By using this technique, the size of the features is about the same as that of the molecules. They are very small, between five and 20 nanometers.
"With this strategy, we can make many more features, and hence we can pack the transistors closer together and everything else closer together -- using this new form of lithography," said Hawker.
Hawker said that the new technology was designed to be compatible with current manufacturing techniques, giving it the potential to be a "slip-in" technology. The interesting feature about this work is that the scientists combined the repulsive force with another self-assembly force which is slightly attractive.
"What we do is take one BCP (made of two components that hate each other) another BCP (again made of two components that hate each other) and simply mix these together. When we mix them together, we've designed groups on one chain to be attracted to groups on a different chain, and so they actually start to blend and mix together. It is this combination of all these forces trying to get away from each other, and attract to each other that allows us to make the square arrays. Whereas what nature gives you is hexagonal, if you just use a single component system," said Hawker.
The scientists design the BCPs to have specific structures. And they use simulation to define the structures that are needed to prepare.
"We design the molecule by understanding what needs size." to happen during the self-assembly process. We need one block to be oil-like and one block to be water-like. So that's our first level of sophistication. We then design the molecular weight or the size of the molecule, to give us the desired feature," said Hawker.

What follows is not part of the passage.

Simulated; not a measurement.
{"formula": "La3In3AlGe2", "space_group": "P-62m", "property": "plasma frequency and Fermi velocity", "method": {"name": "r²SCAN", "program": "The DFT code and BoltzTraP2 26.3.1", "known_error": "In our tests on 28 metals, its plasma frequencies missed the measured ones by 13% in the median and were mostly too high, most of all in the magnets Fe and FeSn, at 1.7 and 2.6 times the measured."}, "notes": ["BoltzTraP2 interpolated the bands from 495 irreducible k-points. The sums over the Fermi surface are at 300 K, without spin–orbit coupling. The plasma frequency is Drude's, unscreened. All electrons are taken to have one mean free path λ, which isn't calculated. Correlations that make electrons heavier are left out."], "values": {"plasma_frequency_eV": 1.96, "rms_fermi_velocity_1e5_m_per_s": 3.15, "resistivity_times_mean_free_path_1e-16_ohm_m2": 44.1, "lowest_plasma_frequency_eV": 1.84, "highest_plasma_frequency_eV": 2.2, "resistivity_times_mean_free_path_along_best_axis_1e-16_ohm_m2": 35.4, "resistivity_times_mean_free_path_along_worst_axis_1e-16_ohm_m2": 50.3}, "structure": {"cell": {"a": 7.715, "c": 4.449}, "sites": [["La", "3f", 0.4018, 0, 0], ["In", "3g", 0.753, 0, 0.5], ["Al", "1a", 0, 0, 0], ["Ge", "2d", "1/3", "2/3", 0.5]], "relaxed_in": "r²SCAN", "starting_structure": "a calculated one from the Alexandria database"}, "ground_state": {"method": "r²SCAN", "program": "dft", "energy_above_hull_meV_per_atom": 75, "magnetic_order": "none"}, "notes_on_the_results": {"notes": ["The plasma frequency is 1.84 eV in the ab plane and 2.20 along c, with a root mean square of 1.96. On their own k-mesh, these sums have 0.38 states per eV and atom at the Fermi level.", "The resistivity times λ is 50.3 × 10⁻¹⁶ Ω m² in the ab plane and 35.4 along c, with a harmonic mean of 44.1."]}, "run_times": {"this_property": ["r²SCAN single point with band energies (9 atoms, 225 k-points, bands at 42 k-points): 13 s on 4 vCPUs (AMD EPYC).", "r²SCAN single point with band energies, 6 runs (9 atoms, 225 k-points): from 13 s (bands at 209 k-points) to 28 s (bands at 495 k-points) on 16 vCPUs (Intel Xeon), summing to 2.1 min.", "BoltzTraP2, band interpolation and Boltzmann transport, 4 runs (9 atoms, 6 bands): from 2 s (42 irreducible k-points) to 6 s (495 irreducible k-points) on 4 vCPUs (Intel Xeon), summing to 14 s.", "Together these used 35 vCPU-minutes."]}}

In the next step, the scientists design into the oil block the sticky groups that will form this attractive interaction, and by controlling the number of sticky groups, different levels of phase separation and different structures are created.
Polystyrene is the oil-like block, and one of the water-soluble blocks is polyethylene glycol. By putting those together, the polyethylene glycol loves the water and the polystyrene loves the oil, and they hate each other. Polystyrene is found in disposable coffee cups, and according to the scientists is a fairly cheap commodity material that if designed in the right way, becomes a high value added application.
"The key to this work is that we put all the information into those molecules. From a molecular level, we've built all the information into them that will allow them to undergo controlled phase separation. And the key is then just simply blending of two specifically designed materials, and then all we do is spin that down into a thin film on a silicon wafer. And then we heat it, and all the information that is pre-built into the molecule does its thing, and gives us the structure. And so that's why it is a really cheap technique. Because all you have to do is heat things up and you get the structures that you desire," said Hawker.
The researchers have created a bottom-up approach to making these nanostructures, whereas the standard photolithographic technique, shining light onto the wafer -- is a top down engineering approach that requires multimillion dollar equipment.
The new process is described in Science Express, the online version of the journal Science.